Late last night, the Supreme Court issued an order allowing the challengers to continue gathering evidence in cases challenging the Commerce Department’s controversial decision to add a citizenship question to the 2020 census.
The Court’s decision responds to a request from the Department of Justice to freeze three orders issued by a federal trial court judge in Manhattan. The Court declined to block two of those orders. As a result, the challengers will be allowed to question a high-ranking Justice Department official under oath and include what he says as evidence at trial. They’ll also be able to continue collecting documents and other information from the federal government beyond what’s in the administrative record in the case (the set of documents the Commerce Department claims it relied on when it decided to add the citizenship question).
The challengers have already obtained documents that undercut the Commerce Department’s purported reasons for asking for the citizenship question. Commerce claims that it decided to add the question after the Justice Department requested better citizenship data to enforce the Voting Rights Act. But documents that have emerged over the course of the case show that Commerce Secretary Wilbur Ross had been pondering the question almost a year before he received the Justice Department’s December 2017 request. For example, in an email from May 2017, Secretary Ross said that he was “mystified” as to why “nothing [had] been done in response to my months-old request that we include the citizenship question.” Secretary Ross has even revised his official story as the litigation has progressed, further implicating political actors like Steve Bannon and Kris Kobach in his decision.
The Supreme Court’s order won’t stop the challengers from using these documents and others to prove that the Commerce Department’s supposed reasons for adding the citizenship question were just a pretext.
The Supreme Court did temporarily freeze the trial judge’s third order permitting the challengers to question Secretary Ross under oath. But whether the Court will permanently block Ross’s questioning remains an open question.
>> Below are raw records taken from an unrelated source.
Relaxed point defects in ZrMgS3 (C2/m)

Each is one defect in a periodic cell, named by the atoms that it adds and removes. Nearby atoms may have rearranged, and its site needn't be the most stable one. Unless it was free, the lattice is the bulk crystal's, which may come from another functional.

One S vacancy (Mg12S35Zr12), relaxed in r2SCAN+rVV10:
59
Lattice="-7.4019 -5.6887 -5.9613 -14.8039 0 -11.9226 4.1046 0 -11.9074" pbc="T T T"
S -17.055 -5.606 -28.338
Mg -15.927 -4.052 -26.663
Zr -13.823 -3.871 -23.819
S -19.126 -5.683 -22.353
S -12.745 -5.668 -22.356
S -15.913 -3.611 -22.366
S -12.757 -2.046 -22.367
S -9.622 -3.582 -22.319
Mg -18.035 -3.885 -20.882
Mg -11.721 -3.821 -20.835
Mg -8.591 -1.823 -20.819
S -10.592 -5.662 -19.372
S -16.975 -5.67 -19.346
S -13.85 -3.618 -19.349
S -7.512 -3.608 -19.322
S -10.686 -2.05 -19.326
S -7.443 -0.039 -19.304
Zr -9.585 -3.849 -17.858
Zr -12.769 -1.817 -17.855
Zr -15.878 -3.94 -17.846
Zr -6.414 -1.822 -17.835
S -18.113 -3.538 -16.478
S -14.901 -5.683 -16.36
S -8.527 -5.684 -16.417
S -11.667 -3.619 -16.388
S -14.852 -2.073 -16.402
S -8.482 -2.081 -16.362
S -5.211 -3.52 -16.331
Mg -7.481 -3.883 -14.87
Mg -13.788 -3.835 -14.895
Mg -10.622 -1.83 -14.893
Mg -4.531 -1.688 -14.694
S -3.294 -3.53 -13.468
S -6.366 -5.686 -13.397
S -15.889 -3.608 -13.401
S -9.61 -3.62 -13.376
S -0.162 -2.125 -13.444
S -12.749 -2.042 -13.412
S -12.776 -5.671 -13.332
S -6.504 -2.085 -13.349
Zr -5.369 -3.891 -11.895
Zr -11.682 -3.844 -11.924
Zr -14.775 -1.813 -11.907
Zr -8.569 -1.796 -11.887
Zr -2.188 -1.798 -11.907
S -10.731 -5.687 -10.408
S -7.433 -3.61 -10.427
S -4.263 -2.081 -10.429
S -10.607 -2.046 -10.414
Mg -9.567 -3.839 -8.975
Mg 0.02 -1.816 -8.997
Mg -6.382 -1.822 -8.936
S -2.059 -2.041 -7.528
S -8.467 -2.088 -7.422
S -5.367 -3.492 -7.316
Zr -3.963 -1.702 -6.177
Zr -7.553 -4.078 -6.134
Mg -2.182 -1.896 -3.023
S -1.122 -0.07 -1.549

Relaxed structures: Na2AuP

A uniaxial stress strained Na2AuP along [001]. Positive strain is tensile. The atoms and the rest of the lattice relaxed, so that the only stress is the imposed one.

Na2AuP (Cmcm), relaxed in PBE (VASP):
{"group": "Cmcm", "cell": {"a": 8.75, "b": 6.786, "c": 5.965}, "sites": [["Au", "4b", 0, 0.5, 0], ["Na", "8g", 0.1804, 0.1466, 0.75], ["P", "4c", 0, 0.2214, 0.25]]}

Na2AuP (Cmcm), -0.5% uniaxial strain along [001], relaxed in PBE (VASP):
{"group": "Cmcm", "cell": {"a": 8.749, "b": 6.804, "c": 5.935}, "sites": [["Au", "4b", 0, 0.5, 0], ["Na", "8g", 0.1803, 0.1466, 0.75], ["P", "4c", 0, 0.221, 0.25]]}

Na2AuP (Cmcm), +0.5% uniaxial strain along [001], relaxed in PBE (VASP):
{"group": "Cmcm", "cell": {"a": 8.752, "b": 6.769, "c": 5.994}, "sites": [["Au", "4b", 0, 0.5, 0], ["Na", "8g", 0.1806, 0.1467, 0.75], ["P", "4c", 0, 0.2217, 0.25]]}

Na2AuP (Cmcm), +1% uniaxial strain along [001], relaxed in PBE (VASP):
{"group": "Cmcm", "cell": {"a": 8.753, "b": 6.752, "c": 6.024}, "sites": [["Au", "4b", 0, 0.5, 0], ["Na", "8g", 0.1808, 0.1467, 0.75], ["P", "4c", 0, 0.2221, 0.25]]}

Na2AuP (Cmcm), +1% uniaxial strain along [001], other dimensions held, relaxed in PBE (VASP):
{"group": "Cmcm", "cell": {"a": 8.75, "b": 6.787, "c": 6.024}, "sites": [["Au", "4b", 0, 0.5, 0], ["Na", "8g", 0.1807, 0.1461, 0.75], ["P", "4c", 0, 0.223, 0.25]]}
Relaxed point defects in BaVN2 (P4/nmm)

Each is one defect in a periodic cell, named by the atoms that it adds and removes. Nearby atoms may have rearranged, and its site needn't be the most stable one. Unless it was free, the lattice is the bulk crystal's, which may come from another functional.

One N vacancy (Ba16N31V16, net moment 2.9 μB), relaxed in r2SCAN:
63
Lattice="0 -7.8114 7.8518 7.8935 -7.8869 -0.075 7.8935 7.8869 0.075" pbc="T T T"
Ba 6.817 -4.948 1.307
Ba 10.854 -4.956 1.375
Ba 10.854 -1.072 1.406
Ba 2.96 -0.953 1.437
Ba 6.952 -1.005 1.398
Ba 14.755 -1.005 1.398
Ba 6.996 2.939 1.382
Ba 10.854 2.956 1.434
N 8.83 -6.874 1.558
N 8.854 -3.024 1.608
N 12.853 -3.024 1.608
N 4.932 -2.918 1.596
N 4.983 1.013 1.633
N 8.949 0.957 1.585
N 12.758 0.957 1.585
N 8.881 4.969 1.671
V 4.885 -6.942 3.245
V 8.671 -6.878 3.289
V 1 -2.983 3.327
V 4.92 -2.983 3.327
V 8.857 -3.031 3.342
V 12.85 -3.031 3.342
V 8.929 0.945 3.32
V 5.142 1.009 3.364
N 6.837 -6.825 3.782
N 6.923 -10.749 3.903
N 8.953 -8.705 3.933
N 2.96 -6.804 3.934
N 4.949 -4.907 3.904
N 6.977 1.062 3.857
N 9.008 -5.045 3.951
N 12.699 -5.045 3.951
N 2.96 -2.876 4
N 6.891 -2.862 3.978
N 10.854 -2.862 3.995
N 8.878 -1.008 3.979
N 12.829 -1.008 3.979
N 4.861 -0.818 4.008
N 8.864 2.98 3.979
V 6.919 -8.766 4.523
V 6.978 -4.827 4.522
V 14.729 -4.827 4.522
V 10.854 -8.912 4.561
V 2.96 -4.83 4.581
V 10.854 -4.699 4.589
V 6.895 -0.88 4.598
V 10.854 -0.864 4.629
N 6.857 -12.755 6.174
N 6.956 -4.868 6.249
N 2.96 -8.755 6.293
N 6.922 -8.763 6.257
N 10.854 -8.837 6.298
N 2.96 -4.853 6.317
N 10.854 -4.797 6.326
N 6.892 -0.876 6.332
Ba 8.848 -10.792 6.452
Ba 4.935 -10.689 6.467
Ba 0.975 -6.791 6.471
Ba 4.945 -6.791 6.471
Ba 8.918 -6.82 6.503
Ba 12.789 -6.82 6.503
Ba 4.965 -2.906 6.527
Ba 8.879 -2.802 6.542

Ross’s questioning is now on hold until the Justice Department files another petition asking the Supreme Court to block it permanently. The Department has until October 29 to file that petition. If the Court denies the petition, the challengers will then be able to question Secretary Ross. If the Court grants it, the citizenship question cases will still proceed, just without direct testimony from Ross on the thinking that informed his decision. Either way, the cases challenging the citizenship question will continue in the trial courts. Time is of the essence to ensure that the 2020 census stays on track.